He started exhibiting in Holland, initially in a joint exhibition with artist Theo Bennes in the Santee Landweer gallery, October to November 1936 and then with J. Sjollema at Helen Spooi Gallery, October 1939. After World War II, disappointed with the Netherlands returning to claim Indonesia as its colony, the artist moved to Sète, a town in France. He held his first solo exhibition there in 1948. In October the following year, Salim held another notable Dutch artist Charles Roelofsz. The show was attended by the Indonesian delegation who came to Holland for the Round Table Conference held in The Hague that year, which led to the Dutch’s recognition of Indonesian sovereignty.

In this exhibition, Salim received praise from Dutch critics. “It is clear that in a part of his works exhibited, Salim was influenced by Raoul Dufy, the French painter, illustrator, designer of gobelins and printed fabrics and ceramist. This can be seen, for example, in a festive face on Séte decorated with flags, where sailing competitions are held in front of a large public; in bathers on the beach; in the half figures of girls or a fisherwoman in her stall on a stock of ships populated; in his parks and houses. The strong colours radiate joy, healthy optimism,” one critic wrote. 

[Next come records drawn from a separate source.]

At the r2SCAN meta-GGA level, SrInGe4N7 (space group P31c) (no spin) shows a calculated band gap of 2.15 eV. At the r2SCAN meta-GGA level, orthorhombic BiPbRh (space group Fmmm) shows a calculated band gap of 0.00 eV. According to HSE06 hybrid DFT, tetragonal SnZn8S8Cl4 (space group P-42m) has a calculated band gap of 3.11 eV. At the HSE06 hybrid DFT level, WTeSe (space group P63mc) shows a calculated band gap of 1.44 eV. At the HSE06 hybrid DFT level, CsAs3O6 (space group C2/c) shows a calculated band gap of 5.10 eV. At the HSE06 hybrid DFT level, tetragonal SrTeSe2 (space group P-421m) shows a calculated band gap of 1.75 eV. At the HSE06 hybrid DFT level, KGaZrSe4 (space group C2/m) shows a calculated band gap of 1.72 eV. At the HSE06 hybrid DFT level, tetragonal AlCu5S4 (space group I-4) shows a calculated band gap of 2.38 eV.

Computed values

Task: estimate the the study of a defect (r²SCAN, against HSE06's band edges, with one trapped carrier's self-interaction removed) result for sodium in an interstitial position in Ga4 O8 Ti1 (space group C2/m).
Answer: defect formation enthalpy at mid-gap EF under the growth conditions most favourable to the defect -1.40 eV and interstitial E_f at EF = Eg/2 (elemental chemical potential) -2.99 eV

Task: estimate the HSE06 result for CdSb2O6 (space group P-31m).
Answer: calculated smallest direct gap 3.85 eV and calculated Eg (with SOC) 3.53 eV
Measurements on it find an optical gap of 3.48 eV (at an unstated temperature, from a diffuse-reflectance Tauc plot, on a powder).

Q: What does HSE06 give for Sc2SiSe4 (space group Fd-3m)?
A: The calculated smallest direct gap is 0.54 eV and the calculated Eg (with SOC) is 0.48 eV.

Q: What does G0W0 with the Wannier-Mott model (from r²SCAN) give for Au1 La1 S2 (space group Pbcm) (remark: with the binding by the Wannier-Mott model)?
A: The lowest direct exciton energy (G0W0+BSE) is 2.19 eV.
Simulation summary

HP3-SiS$_2$; HSE06 hybrid DFT; calculated band gap E$_g$: 4.20 eV
monoclinic AgCuGeSe$_3$ (Cc); HSE06 hybrid DFT; calculated band gap E$_g$: 0.57 eV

Computed values

[r²SCAN+rVV10//rev-vdW-DF2] conversion of surface-bound cyclo[C(CHC)CCHCHCH] to cyclo[C(CHC)CCCHCH] by O adatoms, with OH* as co-product, on Ru(0001) (remark: not checked against measurements): reaction energy for separately adsorbed reactants and products = 0.70 eV
[r²SCAN+rVV10//rev-vdW-DF2] decomposition of surface-bound MoO2Br to surface-bound MoOBr and oxygen adatom on Mo(111) (remark: this method puts whole depositions too far uphill): reaction energy for separately adsorbed reactants and products = 0.39 eV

First-principles data

Formula & Space group & System & Theory & Remark & Substitutional energy [eV] \\
\hline
In₆Pd & P4/mmm & point defect Ga_In (site 1 of 3), 1-in-24 replacement & DFT (PBEsol) & - & 0.1 \\
Co₇Hf₄Ge₆ & Im-3m & vanadium on the Co site (6-fold site), 1-in-14 replacement & r2SCAN+rVV10 & - & 0.0 \\
Bi₂Si₃O₉ & P6₃/m & point defect Zn_Bi, 1-in-4 replacement & DFT-LDA & doubtful: it includes the strain energy of another functional's geometry & 2.4 \\
Ca2NbNi3As4 & C222 & Pb substituting for As (site 3 of 3), 1 in 12 & r2SCAN meta-GGA & - & 2.0 \\
NaScPb2O6 & R3 & In substituting for Pb (site 1 of 2), 1 in 6 & HSE06 hybrid DFT & doubtful: it includes the strain energy of another functional's geometry & 0.1 \\
Ni₃Cs₂S₄ & P6₃/mmc & point defect Br_S (site 1 of 2), 1-in-16 replacement & HSE06 hybrid DFT & doubtful: it includes the strain energy of another functional's geometry & 1.0 \\
Zr₅HfN₆ & P-6m2 & point defect Pb_Zr (site 1 of 3), 1-in-20 replacement & r2SCAN+SOC & - & 7.3 \\
SnAu₂BaS₄ & I222 & point defect P_S, 1-in-16 replacement & r2SCAN meta-GGA & - & 1.6 \\
GaIn₄P₂Sb₃ & P1 & point defect Al_In (site 1 of 4), 1-in-16 replacement & PET-OMat-S (machine-learned potential) & - & -0.4 \\
wadsleyite (Mg₂SiO₄) & - & point defect Cr_Si, 1-in-4 replacement & HSE06 hybrid DFT & - & 3.5 \\
Hf2Ni3Cu4 & C2/m & Mn substituting for Hf, 1 in 8 & MACE-MPA-0 (machine-learned potential) & - & 1.6 \\
La2MoO6 & I41/acd & Co substituting for Mo, 1 in 4 & r2SCAN+rVV10 & doubtful: it includes the strain energy of another functional's geometry & 7.9 \\
Ir₄TiLa₂Ge₃ & C222 & point defect Co_Ir (site 1 of 3), 1-in-12 replacement & MACE-MPA-0 (machine-learned potential) & - & 0.7 \\
Sn₄CoSc & Fmmm & point defect Rh_Co, 1-in-4 replacement & r2SCAN meta-GGA & - & -1.5 \\
epsilon-In₂S₃ & - & point defect Ti_In, 1-in-16 replacement & DFT (PBEsol) & - & -1.6 \\
ZnLaSi & P6₃/mmc & point defect Ge_Si, 1-in-12 replacement & DFT (PBEsol) & - & -0.2 \\
ZnIrMg₄ & I4/mcm & point defect Co_Ir, 1-in-8 replacement & HSE06 hybrid DFT & - & 2.4 \\
IrBaO₅ & P-1 & point defect Ni_Ir, 1-in-4 replacement & r2SCAN meta-GGA & doubtful: the cells may be in different spin or electronic states, so their differences needn't come from the stated change & 3.2 \\
In₂Pd₉Sb & P4/mmm & point defect Zn_In, 1-in-8 replacement & r2SCAN meta-GGA & - & 0.8 \\
In₅Ag₂ & I4/mmm & point defect Ge_In (site 2 of 3), 1-in-25 replacement & HSE06 hybrid DFT & - & 0.5 \\
TaWSSe3 & P3m1 & Bi substituting for W (next to 6 Se), 1 in 6 & HSE06+D3(BJ) & - & 4.7 \\
ZrAu & P4/nmm & Pd substituting for Au, 1 in 16 & MACE-MPA-0 (machine-learned potential) & - & -0.2 \\
Ba2ZrSnO6 & Fm-3m & Se substituting for O, 1 in 24 & r2SCAN meta-GGA & - & 5.5 \\
delafossite InCuO₂ & - & point defect Ru_Cu, 1-in-7 replacement & DFT (PBEsol) & - & 2.9 \\
InAuTe₂ & P2₁ & point defect Sb_Te (4-fold site), 1-in-16 replacement & DFT (PBEsol) & - & 0.6 \\
Sn₂Ge₉Si & P3m1 & point defect In_Ge (site 7 of 9), 1-in-36 replacement & DFT-LDA & doubtful: it includes the strain energy of another functional's geometry & 0.4 \\
SnHf₃O₈ & P2 & vanadium on the Hf site (site 1 of 3), 1-in-6 replacement & r2SCAN+D3(BJ) & - & 4.1 \\
ordered MoGe₀.₇₅Si₁.₂₅ & P4mm & point defect Nb_Mo (site 4 of 4), 1-in-16 replacement & HSE06 hybrid DFT & - & 0.0 \\
T′-phase CuLa₂O₄ & - & point defect Ir_Cu, 1-in-5 replacement & optB88-vdW & doubtful: it includes the strain energy of another functional's geometry & 0.6 \\
Ta₂TiZrN₄ & Pmm2 & point defect Hf_Ti, 1-in-4 replacement & BEEF-vdW & doubtful: it includes the strain energy of another functional's geometry & -0.2 \\
Co2ZrSi2 & I4/mmm & Ge substituting for Co, 1 in 10 & DFT (PBEsol) & - & 2.3 \\
ZnGaInO₄ & R3m & point defect As_Ga, 1-in-4 replacement & DFT (PBEsol) & doubtful: two programs disagree under PBEsol & 3.3 \\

Salim decided to visit his home country, now a new republic, once again. In Indonesia, his solo exhibition was first held in 1951 with the support of the Foundation for Cultural Cooperation, featuring twenty-five paintings all done in France.

From 1957 until his death in 2008, Salim lived in an apartment in the city of Neuilly-sur-Seine near Paris. How much his experience in Indonesia contributed to his progress as an artist might need further study, but he did become quite a successful artist, exhibiting in Europe every few years in the 1950s to the 1970s. In the 1970s he won prizes and medals from art festivals in which he participated. He returned to Indonesia to exhibit his works in Jakarta and Bandung in 1974 and 1990. Later he exhibited in Bali in 2001 and Osaka in 2002. As Salim has lived in Europe for most of his life, he is still considered an Indonesian artist, but as he has lived for over 60 years in Paris, he will always be considered as “our man in Paris”.